Work required
Check the three statements against the post on SDO and XML escapes below, and for each one please answer yes if it agrees with the post or no if it does not, quoting the words that decide it.
1. The project uses only the Java version of SDO.
2. In C++, saving an XML that was loaded with escaped characters puts the escaping back in.
3. In Java, CDATA sections are lost on saving.

BEGIN Source extract

You are viewing a plain text version of this content. The canonical link for it is here.
Posted to dev@tuscany.apache.org by Thomas Gentsch <tg...@e-tge.de> on 2013/02/19 16:32:16 UTC

SDO and XML escapes (Java and C++)

Hello all,

we are using both C++ and Java SDO in a project and discovered some
misbehavior in the C++ components with XML data converted from/to SDO if
the XML contains either escaped chars of CDATA. Java seems to do it
mostly right (see below)

When looking at the SDO (C++ M3) code and searching on the web (e.g.
[1]) it looks as if this topic seemed a bit, well, incomplete in the C++
world.

The problem (C++):
- loading an XML with CDATA inside works nicely, the CDATA remains 
  intact, therefore saving works nicely too. However, if I do a 
  DataObjectPtr->getCString(), I get the CDATA in the returned value - 
  means as a user I have to deal with that :-|
- loading an XML with escaped (e.g. &lt;) works too, libxml2 converts 
  these chars. getCString() returns the real text (e.g. "<"), but 
  saving does not re-insert the escaping - i.e. the resulting XML is 
  not usable anymore (TUSCANY-1553)
In Java this looks much better and quite as I'd expect it to:
- loading XML with either constructs works
- using getCString() just returns the real text with the escaped 
  sections converted
- saving works too, CDATA are lost but are rather converted back to 
  escaped XML - this is not the *original* XML anymore but at least it 
  is valid and logically it is the same as the input
- Example:
  Input XML:
     <tns1:name>&#252;&lt;&gt;bla blub <![CDATA[ <<>> ]]></tns1:name>
  getCString() in Java:
     "ü<>bla blub  <<>> "
  Saving this as XML:
     <tns1:name>ü&lt;>bla blub  &lt;&lt;>> </tns1:name>
  The only questionable thing is the saved "ü" ... to be 
  converted back to &uuml; or &#252; ?

Anyway, now the question: As it seems there were discussions going on
when SDO C++ has been implemented - has the approach above (as in Java)

END Source extract
BEGIN Provided material

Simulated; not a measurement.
{"formula": "BaMnO3", "space_group": "R-3m", "property": "effective masses", "method": {"name": "r²SCAN+U without spin–orbit coupling or phonons, as the bare bands' conductivity masses, averaged over each edge's carriers at 300 K", "program": "The DFT code and BoltzTraP2 26.3.1"}, "notes": ["A carrier's mass is the harmonic mean over directions.", "The distance to the next band is the least at one k-point, among the states within 0.1 eV of the edge.", "The moments are held in their order, which a real crystal may have lost at 300 K. Another order, even of nearly the same energy, can halve or double a heavy mass.", "Values are capped at 50 mₑ. A heavier mass is only rough, and the interpolation's noise can make it far too light.", "These masses can depend strongly on the U, and with the same U two codes differed by a quarter in one of our tests. Real carriers in such a crystal may hop as small polarons, which are left out.", "The remaining notes are on the crystal's structure and ground state.", "A crystal with this formula and space group has been made, but this one began from another, predicted structure, and needn't have the same arrangement of atoms.", "In our tests on oxides, the gap in r²SCAN with a U missed measured ones by 0.5 eV on average, and was about as often too wide as too narrow.", "r²SCAN+U can choose the wrong magnetic order, or give one to a crystal that really has none."], "caution": "Some of these results are doubtful; see the notes after them.", "values": {"electron_mass_mₑ": 5.6, "electron_masses_by_direction_mₑ": {"in the ab plane": 3.8, "along c": "over 50"}, "electron_density_of_states_mass_mₑ": 8.3, "effective_density_of_conduction_states_at_300_K_per_cm3": 6e+20, "distance_to_the_next_conduction_band_of_its_spin_eV": 0.0, "hole_mass_mₑ": 4.7, "hole_masses_by_direction_mₑ": {"in the ab plane": 3.7, "along c": 10}, "hole_density_of_states_mass_mₑ": 3.4, "effective_density_of_valence_states_at_300_K_per_cm3": 1.6e+20, "distance_to_the_next_valence_band_of_its_spin_eV": 0.0}, "structure": {"cell": {"a": 5.689, "c": 35.466}, "sites": [["Ba", "3a", 0, 0, 0], ["Ba", "6c", 0, 0, 0.1337], ["Ba", "6c", 0, 0, 0.2654], ["Mn", "3b", 0, 0, 0.5], ["Mn", "6c", 0, 0, 0.3614], ["Mn", "6c", 0, 0, 0.4312], ["O", "9e", 0.5, 0, 0], ["O", "18h", 0.1464, 0.8536, 0.6028], ["O", "18h", 0.1489, 0.8511, 0.466]], "relaxed_in": "r²SCAN+U (U = 1.7 eV on Mn)", "starting_structure": "a calculated one from the Materials Project"}, "ground_state": {"method": "r²SCAN+U", "program": "dft", "energy_above_hull_meV_per_atom": 0, "magnetic_order": "antiferromagnetic"}, "notes_on_the_results": {"notes": ["Electrons: 3.83 mₑ in the ab plane and 110 along c, with a harmonic mean of 5.64. Their density-of-states mass, with all bands and valleys, is 8.34 mₑ. Two bands of one spin meet at the edge, to within 5 meV.", "The magnetic cell is twice as large as the crystal's primitive cell. That folds the bands, so the next band can be the same one, brought from another wavevector."], "on_the_method": {"known_error": "We have no test on magnets or on bands as narrow as its electrons' and holes', whose masses depend strongly on the functional and the U, and whose real carriers often hop as small polarons."}}, "run_times": {"this_property": ["r²SCAN+U single point with band energies, 7 runs (50 atoms, 100 k-points, spin-polarised): from 22 s (bands at 1 k-point) to 2.7 min (bands at 160 k-points) on 16 vCPUs (AMD EPYC), summing to 13 min.", "BoltzTraP2, band interpolation and Boltzmann transport (50 atoms, 48 bands, 74 irreducible k-points): 7 s on 4 vCPUs (AMD EPYC).", "Together these used 3.4 vCPU-hours."]}}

END Provided material

Solution to this problem
1. No: "we are using both C++ and Java SDO in a project"
2. No: "saving does not re-insert the escaping"
3. Yes: "CDATA are lost"